According to IOL News, many people believe that since they can’t use or pay for electricity during frequent power outages, their bills should be lower.
However, each month, the bill arrives, and the amount owed doesn’t decrease; in fact, it often increases.
A tweet from earlier this year in response to the tarrifs at the time.
Increased load shedding:If there is no power, why do you pay?
Having no power for six hours daily, totaling 180 hours monthly, seems like there’s nothing to pay for. But, as energy specialist Lungile Mashele from the Development Financial Institution of the Development Bank of South Africa emphasises, there’s more to it.
She points out substantial increases, quoting an 18.65 percent rise for Eskom customers in April 2023 and an 18.49 percent hike for most municipal customers in July 2023.
“In essence, you’re now paying nearly 20 percent more for electricity than before.When power is restored, your appliances must regain their optimal temperatures, causing increased consumption.
During Stage 6 load shedding, your electric geyser must restart every 4 hours, which is crucial as it can make up 40% of electricity usage.”
Peak hours contribute to big bills
Mashele highlights a common misconception:that during load shedding, people use less electricity. In reality, they shift their consumption to different times of the day.
For example, while you might not run the dishwasher at 10:00, you’ll do it at 18:00, coinciding with the evening peak and costing you more.
Tarrifs remain the same throughout
Fixed tariffs stay constant monthly, and Eskom’s bulk electricity bill to municipalities doesn’t decrease during load shedding. The Eskom bulk purchases account encompasses several tariff elements.
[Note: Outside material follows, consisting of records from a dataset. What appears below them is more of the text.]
Zr -6.826 -5.67 -9.097
Ni -11.38 -3.411 -9.086
Sb -8.253 -8.354 -8.559
Sb -9.847 -14.387 -8.373
Sb -9.839 -5.279 -8.351
Zr -9.076 -11.378 -8.081
Ni -13.683 -6.785 -7.983
Ni -4.549 -6.84 -7.968
Zr -9.09 -2.25 -7.97
Sb -6.08 -12.112 -7.571
Sb -3.031 -10.605 -7.577
Sb -6.064 -2.997 -7.581
Sb -12.062 -10.602 -7.515
Ni -7.979 -13.647 -6.858
Zr -5.727 -9.083 -6.859
Zr -14.778 -9.083 -6.835
Ni -7.973 -4.46 -6.836
Zr -3.425 -4.544 -6.828
Zr -9.912 -8.941 -6.479
Sb -3.028 -7.564 -6.097
Sb -6.093 -6.086 -6.099
Sb -12.229 -7.435 -6.029
Ni -4.591 -2.305 -5.682
Zr -9.102 -6.415 -5.54
Sb -9.842 -12.937 -5.293
Sb -8.037 -10.218 -5.091
Ni -6.854 -7.99 -4.595
Ni -2.297 -5.71 -4.563
Zr -6.838 -3.398 -4.563
Zr -11.484 -10.491 -4.444
Sb -3.865 -3.881 -3.825
Zr -4.543 -6.849 -3.398
Ni -9.125 -11.533 -3.306
Sb -10.628 -7.593 -3.084
Sb -7.549 -6.117 -3.011
Zr -7.94 -9.129 -2.262
Ni -5.702 -4.566 -2.294
Sb -1.526 -1.543 -1.508

Zr in place of one Ni atom (Ni23Sb32Zr25, charge -3, atomic moments summing to 0.7 μB), loosely relaxed in r2SCAN:
80
Lattice="-9.0928 -9.0928 0 -9.0928 0 -9.0928 0 -9.0928 -9.0928" pbc="T T T"
Sb -17.445 -17.434 -17.411
Zr -12.527 -13.623 -15.921
Ni -10.243 -9.097 -15.928
Sb -15.199 -15.163 -15.191
Ni -13.652 -11.345 -14.779
Zr -9.114 -6.806 -14.759
Sb -9.865 -12.875 -14.383
Sb -8.353 -9.843 -14.418
Zr -11.377 -10.223 -13.652
Ni -6.824 -7.96 -13.688
Ni -11.392 -14.74 -13.604
Zr -15.892 -12.571 -13.639
Sb -12.914 -12.884 -12.894
Sb -14.324 -9.828 -12.864
Sb -5.294 -9.834 -12.915
Zr -13.643 -15.928 -12.505
Ni -9.087 -11.362 -12.529
Sb -10.612 -16.657 -12.098
Sb -10.606 -7.562 -12.128
Sb -7.543 -6.071 -12.146
Zr -7.911 -9.127 -11.462
Ni -14.767 -13.645 -11.375
Zr -10.219 -13.64 -11.369
Ni -3.386 -9.108 -11.397
Zr -10.285 -4.535 -11.38
Ni -12.472 -9.077 -11.349
Sb -7.53 -12.109 -10.692
Sb -10.635 -10.631 -10.655
Sb -16.628 -12.121 -10.594
Ni -9.103 -6.706 -10.317
Ni -9.09 -15.918 -10.206
Zr -13.65 -11.359 -10.207
Zr -4.512 -11.367 -10.246
Sb -5.247 -8.354 -9.863
Sb -12.922 -14.418 -9.843
Sb -14.367 -8.345 -9.807
Sb -12.919 -5.262 -9.825
Ni -11.409 -12.554 -9.163
Ni -6.74 -10.254 -9.195
Zr -6.849 -14.717 -9.086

The overall Eskom bill remains unaffected during load shedding. Additionally, Eskom employs higher winter tariffs (June to August) compared to summer rates. Within the Eskom bulk purchases account, there exist various tariff categories, each with distinct tariffs for different metering points.
Certain metering points adhere to time-of-use tariffs. The account includes fixed, demand-related, and energy-related components.
“The load factor represents the connection between the highest monthly demand (kVA) and the monthly energy consumption (kWh units).”
Thus, even if Eskom’s bulk energy unit purchases decrease due to load shedding, the higher peak demand after load shedding and the decreased load factor will cause a slight increase in the total average cost per unit.